What the exercise asks: From the data that follows, print exactly the lines starting at the one containing "-1.59 eV atom⁻¹ | - |" and ending at the one containing "Computed values"; include both of them and nothing more.

The data:
Start of Block
DFT results

* IrCo2AgAl4 (C2/m), C2/m ordered phase: MACE-MPA-0 (machine-learned potential) modulus of rigidity (Hill average) 57.63 GPa, Young's modulus (Voigt–Reuss–Hill average) 154.4 GPa, highest Gamma-point phonon wavenumber of the calculated cell 344.4 cm⁻¹, energy relative to the ordered R-3m structure -3.901 meV per atom, Poisson's ratio ν_H in the Hill approximation 0.340, longitudinal sound speed in the polycrystalline material 5.377 km/s
* Fe3Sn (P63/mmc), biaxially strained by -0.5% in the (10-10) plane: HSEsol computed energy band gap 0.00 eV
* Ga2Sn4BiAs (C2): r2SCAN meta-GGA density of electronic states g(E) within roughly 0.4 eV on either side of the Fermi level 0.094 states/eV per atom
* Ba3Cu6SiGe2 (C2/c): PET-OMAD-S (machine-learned potential) isotropic aggregate V_S 2.049 km/s, Debye temperature derived from elastic moduli 245.9 K
* LaPtSnSi (Cmcm): BEEF-vdW density of electronic states g(E) within roughly 0.2 eV on either side of the Fermi level 0.374 states/eV per atom
* Nb2CoRu3 (Cmmm): PET-OMat-S (machine-learned potential) lowest optical phonon frequency at Γ (imaginary shown as negative) 98.89 cm⁻¹
* Au3Ag4Cu2In3 (P3m1): DFT (PBEsol) E_form 0.05 eV per atom
* PtS2 (P63mc): rev-vdW-DF2 B_0 51 GPa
First-principles data

At the r2SCAN0 level, LiBaCl3 in Pnma (remark: the crystal is unstable) shows a width of the stable potential window against lithium of 4.16 V.
At the DFT-r2SCAN level, niobium phosphide in P-6m2 shows a magnetic moment per atom of 0.00 μB per atom.
According to DFT-r2SCAN, SrPtAs2O5 in Cm has an enthalpy of formation of -1.68 eV per atom.
According to r2SCAN+U, Cu2ZnMnIn2O6 in Pm has an enthalpy of formation of -1.48 eV per atom.
According to DFT-r2SCAN, anatase-type zirconium dioxide has a modulus of rigidity (G) of 40 GPa. Experiment gives ZrO2 (monoclinic, P21/c) a shear modulus of 96.5 GPa.
According to DFT-r2SCAN, CaPtGa2O5 in P21/m has a mass density of 6.93 g/cc, a ΔE vs. competing phases of 68 meV/atom and an E_coh of 5.04 eV per atom.
At the DFT-r2SCAN level, V6CoNi in Pm-3 shows an atomic volume of 12.4 Å³/atom.
According to DFT-r2SCAN, CoNiPd4Si3 in Amm2 has an atomic volume of 13.3 Å³/atom.
At the DFT-r2SCAN level, RbKAgO(NO3) in P-1 shows an atomic volume of 19.0 Å³/atom.
According to r2SCAN+U, the (0001) facet of MnTcO3 in R-3 has an ionization potential of 4.33 eV.
At the r2SCAN+rVV10 level, Sc2SnSe5 in C2/m shows an enthalpy of formation of -1.34 eV per atom.
At the G0W0 from HSE06 with spin-orbit coupling level, CdIn2SnSb4 in I-42m (start: HSE06) shows a G0W0 class margin of 0.01 eV and a signed inversion gap at the G0W0 level (negative when bands are inverted) of 0.01 eV.
At the r2SCAN+U level, Al3CrO6 in P321 shows a mass density of 4.32 g/cc and a ΔE vs. competing phases of 41 meV/atom.
According to r2SCAN+U, Cu2WO6 in P42/mnm has an atomic volume of 10.2 Å³/atom.
According to DFT-r2SCAN, V5Mn2Zn3 in C2/m (remark: the magnetic order is undecided) has a magnetic moment per atom of 0.00 μB per atom.
At the DFT-r2SCAN level, Co3Cu5 in P4/nmm shows a mass density of 9.15 g/cc, a ΔE vs. competing phases of 24 meV/atom, an E_coh of 4.18 eV per atom and a N(EF) of 0.45 per eV per atom.
According to r2SCAN+rVV10, Nb3As4 in P63/mmc has an enthalpy of formation of -0.61 eV per atom.
According to DFT-r2SCAN, IrIn2 in Fm-3m has a modulus of rigidity (G) of 35 GPa and an E-modulus of 96 GPa.
At the DFT-r2SCAN level, the (103) facet of thorium sesquiselenide in P42/nmc shows an electron work function of 4.31 eV.
According to r2SCAN+rVV10, Sn2WO7 in P21 has an enthalpy of formation of -2.08 eV per atom.
At the DFT-HSE06 level, MnTi2O6 in I41/amd (remark: the magnetic order is undecided) shows a maximum atomic magnetic moment μ_max of 2.60 μB, a saturation magnetisation μ_0M_s of 0.00 T and an energy gain of the FM state over the most stable alternative spin configuration of 0.0 meV per magnetic atom.
According to spin-polarised G0W0 from r2SCAN, Mn3PdF8 in R-3 (start: r²SCAN) has a r²SCAN-based G₀W₀ offset of the lowest unoccupied d level above the conduction band edge of 0.00 eV.
At the DFT-r2SCAN level, AgAlTi2O6 in Pm shows a mass density of 4.95 g/cc, a ΔE vs. competing phases of 51 meV/atom, an E_coh of 6.11 eV per atom and a N(EF) of 0.08 per eV per atom.
According to r2SCAN+U, Fe2MoO6 in P42/mnm has an energy gain of the most stable altermagnetic configuration over the lowest non-altermagnetic one of -15.6 meV per magnetic atom.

| compound | symmetry | system | method | result | measured |
|---|---|---|---|---|---|
| SrI2 | P-3m1 | - | GGA-PBEsol | temperature derivative of the energy gap near 300 K at constant lattice parameters -0.544 meV/K; optical dielectric constant ε∞ (PBEsol) 3.6; total (electronic + ionic) dielectric constant calculated with PBEsol 5.8; average polar phonon energy (PBEsol) 18 meV | - |
| Co2(AsO4)Cl | P21/m | - | GGA-PBE | average volume per atom 14.2 Å^3/atom | volume 13.98 Å³/atom (diffraction) |
| LaAuSn | P63mc | spin-unpolarized | r²SCAN | enthalpy of formation -0.96 eV atom⁻¹ | - |
| EuNi2Sb2 | I4/mmm | - | GGA-PBE | volumetric mass density 8.14 g/cm^3; E_hull (compound itself excluded from the hull) 35 meV/atom; cohesion energy 3.92 eV atom⁻¹; N(EF) 0.65 per eV per atom | - |
| CsNaPt | Pnma | - | GGA-PBE | average volume per atom 31.9 Å^3/atom | - |
| α-manganese selenide | Fm-3m | - | r²SCAN | volumetric mass density 5.58 g/cm^3; E_hull (compound itself excluded from the hull) 40 meV/atom; cohesion energy 3.78 eV atom⁻¹ | density 5.55 g/cm³ (288 K), cohesive energy 3.617 eV per atom (α, 0 K, mass spectrometry) |
| Mg(OH)2·H2O | P1 | - | r2SCAN+D3 | volumetric mass density 2.13 g/cm^3 | - |
| Zn2(OH)4·5H2O | C2 | - | r2SCAN+rVV10 | volumetric mass density 2.40 g/cm^3; E_hull (compound itself excluded from the hull) 37 meV/atom; cohesion energy 3.59 eV atom⁻¹ | - |
| CaMn2Sb2 | I4/mmm | - | r2SCAN+rVV10 | average volume per atom 24.6 Å^3/atom | - |
| U3ON2 | C2/m | - | r²SCAN | largest atom-resolved magnetic moment 1.67 μB; net magnetization 0.00 T; absolute value of the spin polarization at EF 0.0 %; min(E_non-FM) − EFM -21 meV per magnetic atom | - |
| Bi4MnS7 | C2/m | - | r²SCAN | volumetric mass density 6.21 g/cm^3; E_hull (compound itself excluded from the hull) 4 meV/atom; cohesion energy 3.29 eV atom⁻¹ | - |
| KPt2Ga3 | R-3m | - | HSE06+D3 | average volume per atom 21.4 Å^3/atom | - |
| potassium nickel trichloride | Pm-3m | - | r2SCAN+U+rVV10 | enthalpy of formation -1.49 eV atom⁻¹ | - |
| SrAgO2 | Cmcm | - | r²SCAN | enthalpy of formation -1.59 eV atom⁻¹ | - |
| LiCuMnSe2 | P3m1 | - | r²SCAN | magnetic moment per atom 0.00 μB/atom | - |
| YCuSe2 | P2/m | - | HSE | calculated lowest direct bandgap 2.09 eV; volumetric mass density 5.50 g/cm^3; E_hull (compound itself excluded from the hull) -2 meV/atom | YCuSe2 (trigonal, P-3): density 5.57 g/cm³ (X-ray) |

Computed values

Compound  Space group  Case  Theory  Remark  Result  observed
GeSb2STe3  -  sheet  HSE06 hybrid DFT  doubtful  ionization potential 5.09 eV  -
rhombohedral GaInSc2O6  R3  substitutional Si impurity at the Ga site (SiGa), on 1 of 4 sublattice sites  r2SCAN meta-GGA  -  substitution energy 0.31 eV  -
tetragonal MgK2Cl4  I4/mmm  -  HSE06@PBE  -  calculated band gap E_g 6.34 eV  -
(1 0 0) orthorhombic Si3GeSn2 surface  Imm2  8.2-Å-thick slab passivated with hydrogen  DFT (PBE)  -  ionization potential 4.46 eV  -
3R-MoS2  -  ultrathin sheet, 3 ML  PBE+D3(BJ)  doubtful  E_vac − E_CBM 4.32 eV  MoS2 (P63/mmc): electron affinity 4 eV
trigonal Mg6S4SeTe  P3m1  -  HSE06 hybrid DFT  -  calculated maximum gap around the Fermi energy 2.118 eV; calculated energy of the lowest unoccupied state relative to the highest occupied state 2.118 eV  -
Cd3S2Se  Cm  -  HSE06 hybrid DFT  -  calculated maximum gap around the Fermi energy 1.956 eV; calculated energy of the lowest unoccupied state relative to the highest occupied state 1.956 eV  -
cubic Na4HF3  Pm-3m  -  DFT (PBEsol)  -  formation energy per atom -2.09 eV per atom  -
(0001) 2H-Ag surface  -  14.1 Å thick film  SCC-DFTB (tight binding)  -  near-Fermi-level density of states (DOS, window half-width ≈ 0.2 eV) 0.354 states/eV per atom  -
In3P2As  P3m1  neutral In interstitial, 24-atom cell, from the pure elements  MACE-MPA-0+D3(BJ) (machine-learned potential)  -  E_form 2.54 eV  -
Sn5Ge3Si2  Cm  Al substituting for Ge (next to 2 Si and 2 Sn), 11.1% Al  DFT (PBE)  -  near-Fermi-level density of states (DOS, window half-width ≈ 0.4 eV) 0.132 states/eV per atom  -
SnGe7SSe7  Pm  neutral Ge interstitial, 32-atom cell, from the pure elements  rVV10  -  E_form 1.62 eV  -
InAu3O2  R-3m  (0001) surface, 13.5 Å film  DFT (PBEsol)  -  surface energy 0.13 J m-2  -
(0 1 0) monoclinic AlB3N2P2 surface  Cm  7.6 Å thick film  DFT (PBEsol)  -  surface energy 0.72 J m-2  -
cubic AlMoTi2  Fm-3m  -  DFT (PBEsol)  -  atomic volume 15.6 Å³ per atom  -
(0 0 1) rock-salt PbSe surface  -  18.3 Å thick film  HSE03  -  ionization potential 4.59 eV  -
monoclinic GeP  C2/m  ultrathin sheet, 2 ML  optB86b-vdW  -  E_vac − E_CBM 4.34 eV  -
(0 0 1) tetragonal GaLiO2 surface  I41/amd  10.7 Å thick film  DFT-LDA  -  ionization potential 5.91 eV  -
hexagonal ordered In0.5Ga0.5S  P-6m2  neutral vacancy on the S sublattice (VS) (next to 3 In), 32 atoms per supercell  PBE+D3(BJ)  -  avg. 1NN radial relaxation around the defect (+ outward, − inward) -0.237 Å; largest host-atom relaxation distance 0.240 Å  -
(11-20) hexagonal ordered Ta0.5Nb0.5C surface  P-6m2  11.0 Å thick film  r2SCAN meta-GGA  -  near-Fermi-level density of states (DOS, window half-width ≈ 0.2 eV) 0.278 states/eV per atom  -
orthorhombic ordered GaP0.25As0.75  Amm2  -  DFT (PBEsol)  -  unit cell dimension a 3.961 Å; lattice parameter b 7.925 Å; c 11.21 Å; D_calc 5.046 g/cm3; nearest-neighbor distance averaged over all atoms 2.405 Å; avg. distance from Ga to its 4 NNs 2.427 Å  -
monoclinic Al8TaNb2Ti  Cm  -  DFT (PBEsol)  -  formation energy per atom -0.34 eV per atom  -
monoclinic Sn3TiS4Te2Se2  C2/m  -  PET-OMAD-S (machine-learned potential)  -  arithmetic mean of the Voigt and Reuss shear moduli 17.44 GPa; aggregate Young's modulus Y (VRH) 45.26 GPa; highest zone-center phonon frequency of the computed cell 310.1 1/cm; mixing enthalpy with respect to C2/m TiSn3S4Te4 and C2/m TiSn3S4Se4 -3.530 meV per atom; Poisson's ratio (Voigt–Reuss–Hill average) 0.298; v_L (polycrystal) 3.410 km s⁻¹  -
monoclinic HfSSe  P21/m  ultrathin sheet, 3 ML  PBE+D3(BJ)  -  directional harmonic mean hole mass ⟨1/m_h*⟩⁻¹ 0.210 m_e  -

{"formula": "SnMgP2O8", "sg": "C2/m", "case": "+0.5% biaxial strain parallel to (010)", "xc": "DFT-r2SCAN", "remark": "doubtful", "hole effective mass (harmonic mean over directions) [m_e]": 2.050}
{"formula": "Al5GaInP7", "sg": "R3m", "case": "+1% biaxial strain parallel to (0001)", "xc": "DFT-PBEsol", "hole effective mass (harmonic mean over directions) [m_e]": 0.381, "ΔE vs. the undeformed cell [meV atom⁻¹]": 2.310, "average in-plane stress (tensile positive) [GPa]": 1.734}
{"formula": "BaNiO2", "sg": "Cmcm", "case": "+2.4% biaxial strain in the (100) plane", "xc": "AK13", "remark": "doubtful", "hole effective mass (harmonic mean over directions) [m_e]": 1.911}
{"formula": "ZrLiCsF6", "sg": "P312", "case": "-3% biaxial strain parallel to (0001)", "xc": "DFT-r2SCAN", "hole effective mass (harmonic mean over directions) [m_e]": 2.132, "ΔE vs. the undeformed cell [meV atom⁻¹]": 6.657, "average in-plane stress (tensile positive) [GPa]": -1.694}
{"formula": "Al7NP6", "sg": "I-4m2", "xc": "DFT-r2SCAN", "hole effective mass (harmonic mean over directions) [m_e]": 0.399}
{"formula": "Cd7STe6", "sg": "I-4m2", "xc": "mBEEF", "hole effective mass (harmonic mean over directions) [m_e]": 0.238}
{"formula": "C26H18N4Ni", "sg": "Cmc21", "case": "under an applied pressure of 4.5 GPa", "xc": "DFT-r2SCAN", "hole effective mass (harmonic mean over directions) [m_e]": 1.877}
{"formula": "Li14P2N6O3", "sg": "P-3", "case": "+2.4% (0001) biaxial strain, out-of-plane dimension fixed", "xc": "DFT-r2SCAN", "remark": "doubtful", "hole effective mass (harmonic mean over directions) [m_e]": 2.730}
{"formula": "Sn3Ge3Cl16", "sg": "P1", "xc": "DFT (LDA)", "hole effective mass (harmonic mean over directions) [m_e]": 1.485}
{"formula": "C7H6As2", "sg": "P21", "case": "on the lattice of C7H6P2", "xc": "MS0", "remark": "doubtful", "hole effective mass (harmonic mean over directions) [m_e]": 2.408}
{"formula": "Ga4SnO7", "sg": "Pc", "xc": "DFT-PBEsol", "remark": "doubtful", "hole effective mass (harmonic mean over directions) [m_e]": 2.301}
{"formula": "ScSF", "sg": "Pmmn", "xc": "HSE06+D3", "remark": "doubtful", "hole effective mass (harmonic mean over directions) [m_e]": 0.590}
{"formula": "InAl3As2P2", "sg": "P3m1", "case": "-1% uniaxial strain along [11-20]", "xc": "OFR2", "hole effective mass (harmonic mean over directions) [m_e]": 0.345, "ΔE vs. the undeformed cell [meV atom⁻¹]": 0.844, "applied uniaxial stress (σ > 0 for tension) [GPa]": -1.097}
{"formula": "GeHfO3", "sg": "Pm-3m", "case": "under an applied pressure of 12 GPa", "xc": "DFT-r2SCAN", "remark": "doubtful", "hole effective mass (harmonic mean over directions) [m_e]": 1.602}
{"formula": "MoV2O8", "sg": "Cmm2", "case": "+1.5% strain along the [100] axis, no transverse cell relaxation", "xc": "TASK", "hole effective mass (harmonic mean over directions) [m_e]": 2.028}
{"formula": "monoclinic cadmium metasilicate", "case": "+2% strain along the [010] axis, no transverse cell relaxation", "xc": "PBEsol+D3", "remark": "doubtful", "hole effective mass (harmonic mean over directions) [m_e]": 3.032}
End of Block
Task answer:
| SrAgO2 | Cmcm | - | r²SCAN | enthalpy of formation -1.59 eV atom⁻¹ | - |
| LiCuMnSe2 | P3m1 | - | r²SCAN | magnetic moment per atom 0.00 μB/atom | - |
| YCuSe2 | P2/m | - | HSE | calculated lowest direct bandgap 2.09 eV; volumetric mass density 5.50 g/cm^3; E_hull (compound itself excluded from the hull) -2 meV/atom | YCuSe2 (trigonal, P-3): density 5.57 g/cm³ (X-ray) |

Computed values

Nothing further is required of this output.